Notes from the Imrali meeting between PKK leader Abdullah Ocalan and a visiting delegation of the pro-Kurdish Peace and Democracy Party [BDP] that were published by daily Milliyet have been much debated and will continue to hold our attention in the months to come.
There was, however, a point in the notes that escaped the attention of the public that needs to be corrected by the BDP and Ocalan.
According to the notes recorded by the BDP delegation, Ocalan perceives the external elements he describes as “the Armenian lobby” as a force that historically does not want peace in Anatolia. Ocalan, in his first meeting with Ahmet Turk and Ayla Akat, had talked at length about the Armenian lobby. This time he said: “The Armenian lobby is powerful. They want to dominate the agenda of 2015.”
Ocalan, in his second Imrali meeting, described the marginalization of the Kurds during the creation of the Turkish Republic as a consequence of the efforts of the “Israeli lobby, the Armenians and the Greeks, who had decided that their success would depend on marginalizing the Kurds. This is an ongoing, thousand-year tradition.”
At another point, the Imrali talks take on a tone about the minorities we are used to hearing from our nationalist circles: “After the Islamization of Anatolia, there has been Christian anger that has lasted a thousand years. Greeks, Armenians and Jews claim rights to Anatolia. They don’t want to give up their gains under the pretext of secularism and nationalism.”
Did he really say all of this or were they misunderstood in the rush to record the meeting’s notes? At a time when we want to use “peaceful language,” shouldn’t that language also apply to different segments of the society beyond Turkish-Kurdish brotherhood?
BDP’s opening to Armenians
The fact of the matter is, efforts by the BDP and Kurdish political circles to reconcile with Armenian culture over the past few years has been admirable. The renovation of the Armenian church in Diyarbakir, an initiative of the Sur municipality to put up Armenian signboards, the BDP’s participation in honoring the memory of slain Armenian journalist Hrant Dink, and Turk’s remarks about the 1915 events are good examples. As a gesture to the ancient peoples of the region, the BDP nominated an Assyrian to parliament in the last elections. These were signs that the Kurds were including other ethnic groups in their questioning of official history.
But now Ocalan’s words seem to have disturbed the minorities, first and foremost the Armenians. Wouldn’t such words [if correctly reported], coming from a name like Ocalan, who influences large masses, further inflame the society’s already intolerant attitude toward non-Muslim minorities?
The concept of pure citizen
Non-Muslim minorities — whose numbers have dwindled to less than 100,000 [3,000 Greeks, 20,000 Jews, 60,000 Armenians] — lived through tough times in the history of the republic. The concept of “pure citizens,” which was introduced after the establishment of the republic, legitimized discrimination against not only the Kurds but also the Armenians, Greeks and Jews. This is evident in the [anti-Greek] riots on Sept. 6 and 7 in Istanbul and Askale, the expulsion of Jews and Armenians from public service in the 1920s and 1930s, and restrictions on communal foundations.
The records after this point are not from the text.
Trigonal ZrTi7O4 from first principles

ZrTi7O4 was derived from Ti2O (P-3m1) by replacing 12.5% of the Ti by Zr in an ordered pattern.

Method
We optimised the atoms and lattice with plane-wave r2SCAN in VASP, keeping the symmetry. For comparison we relaxed it with PBEsol (VASP) and the machine-learned potential SevenNet-l3i5.

Computing times, on virtual CPUs of a shared Intel Xeon server
Method | k-points | One run
r2SCAN (VASP) | 7×6×6 | not given
r2SCAN (GPAW) | 7×6×6 | 8.3 min on 8 CPUs
PBEsol (VASP) | 7×6×6 | not given
SevenNet-l3i5 | n/a | under 1 s on 1 CPU
PBEsol+DMFT (w2dynamics) | 8×6×6 | not given
One run is the wall time to compute the 12-atom cell from scratch, at fixed geometry with those k-points, plus any analysis of its bands, orbitals and charges, which differs between methods. DMFT's k-points and times are for primitive cells, which can have fewer atoms, and one run covers its bands and all the iterations of its loop.

The density of states is a broadened average over interpolated bands, and can be 20% or more from the value at the Fermi level itself.

Structure
Trigonal, P3m1 (No. 156), with a = 5.999 Å, c = 4.881 Å
O 3d (0.1732, 0.3464, 0.994), 1c (2/3, 1/3, 0.003)
Zr 1a (0, 0, 0.270)
Ti 3d (0.5011, 0.0021, 0.269), 3d (0.3373, 0.1686, 0.738), 1b (1/3, 2/3, 0.723)

Properties
Method | Formation energy (eV/atom) | Volume per atom (Å³) | Bulk modulus (GPa) | Density of states within 0.4 eV of E_F (states/eV per atom)
r2SCAN | −1.970 | 12.68 | n/a | 0.37
PBEsol | −1.894 | 12.41 | n/a | 0.45
SevenNet-l3i5 | −1.822 | 12.72 | 189 | n/a

It has no band gap in r2SCAN, and the states at the Fermi level are mainly Ti d. Dynamical mean-field theory (PBEsol+DMFT in w2dynamics; U = 4.6 eV and J = 0.57 eV on Ti d; a static U of 8 eV on O p) describes the paramagnet at 600 K. Such results depend on U and J, and some true Mott insulators stay metals. The paramagnet is a Fermi liquid. It has a mass enhancement of 1.2 and no large unscreened d moment.

Stability
At 0 K, SevenNet-l3i5 finds no imaginary vibration in a supercell of 24 atoms. Its r2SCAN energy of mixing from Ti2O and Zr2O in the P-3m1 structure is +32 meV/atom.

Computed properties of RbLiBr2 (P4/nmm)

The starting structure is a calculated one from the Alexandria database (agm002157340).

How was it computed?
The geometry is from HSE06 (our DFT code, 420 eV cutoff) under symmetry constraints. Values from r2SCAN (our DFT code) follow a separate relaxation.

Computing times, on virtual CPUs of a shared AMD EPYC server
Method | k-points | One run
HSE06 (our DFT code) | 5×5×3 | 77 s on 2 CPUs
HSE06 (VASP) | 3×3×2 | not given
r2SCAN (our DFT code) | 5×5×3 | 26 s on 1 CPU
rSCAN (Quantum ESPRESSO) | 5×5×3 | not given
DD-RSH-CAM (VASP) | 3×3×2 | not given
HSE06+BSE (VASP) | 5×5×3 | not given
One run is the wall time to compute the 8-atom cell from scratch, at fixed geometry with those k-points, plus any analysis of its bands, orbitals and charges, which differs between methods. One run of DD-RSH-CAM (VASP) leaves out the run for its permittivity. Semilocal runs correct the energies, forces and stresses of HSE06 (VASP) for a coarse k-mesh, and a single run's time leaves them out. The time of a method with +BSE in its name includes its semilocal bands and screening, but not the run whose gap it borrows.

The formation energy's elemental references include the Br2 molecule.

Where are the atoms?
The crystal is tetragonal (P4/nmm). Its primitive cell in JSON:
{"lattice_angstrom": [[5.0806, 0.0, 0.0], [0.0, 5.0806, 0.0], [0.0, 0.0, 9.7613]], "species": ["Li", "Li", "Br", "Br", "Br", "Br", "Rb", "Rb"], "fractional": [[0.5, 0.0, 0.9142], [0.0, 0.5, 0.0858], [0.0, 0.0, 0.0], [0.5, 0.5, 0.0], [0.5, 0.0, 0.6595], [0.0, 0.5, 0.3405], [0.5, 0.0, 0.3051], [0.0, 0.5, 0.6949]]}

What is known of its stability?
At 0 K, HSE06 finds no imaginary vibration at the zone centre, though PBEsol in the program VASP finds it unstable against strain.

What does the calculation predict?
Method | Band gap (eV) | Formation energy (eV/atom) | Volume per atom (Å³) | Harmonic-mean electron mass (m_e)
HSE06 | 4.98 | −1.816 | 31.50 | n/a
r2SCAN | 4.67 | −1.950 | 30.94 | 0.376

In HSE06 the gap is indirect; the conduction edge is mainly Br s and Rb s. The hybrid DD-RSH-CAM in the program VASP disagrees on the band gap, giving 6.91 eV. Local-orbital LDA in the program SIESTA disagrees on the volume per atom, giving 27.89 Å³. Excitons were added by the Bethe-Salpeter equation (HSE06+BSE, in VASP), on PBEsol bands moved rigidly to the gap of HSE06. The equation's k-mesh and limited bands can put its refractive index 5% off, or 10% near the absorption edge. HSE06's gap is often 1 to 3 eV too narrow in a wide-gap crystal, and about 1 eV in a thin film, which puts the excitons too low by as much, and an index up to 15% too high. In HSE06+BSE, the mean refractive index at 589 nm is 1.86.

What has been measured?
A sample of this composition has been made, with a cell that fits Cmcm (quoted by Gaebell and Meyer, 1984).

Can we really distinguish between the status of Kurdish villages emptied by the decision of the National Security Council in the 1990s and the status of Gokceada, which was systematically cleansed of Greeks by campaign action starting in the 1930s, also through a decision by the National Security Council?
The perception of internal threat
Minorities have breathed easily for some time during the process of attempting to join the European Union and reforms made in recent years. They are no longer considered a threat by the state. Foundation properties have been returned, minority representatives are welcomed to meet with the state, and their leaders have become indispensable parts of stately iftar feasts.
The PKK leader’s remarks remind us of the mindset that again sees a few Greeks, Armenians and Jews as “internal threats.”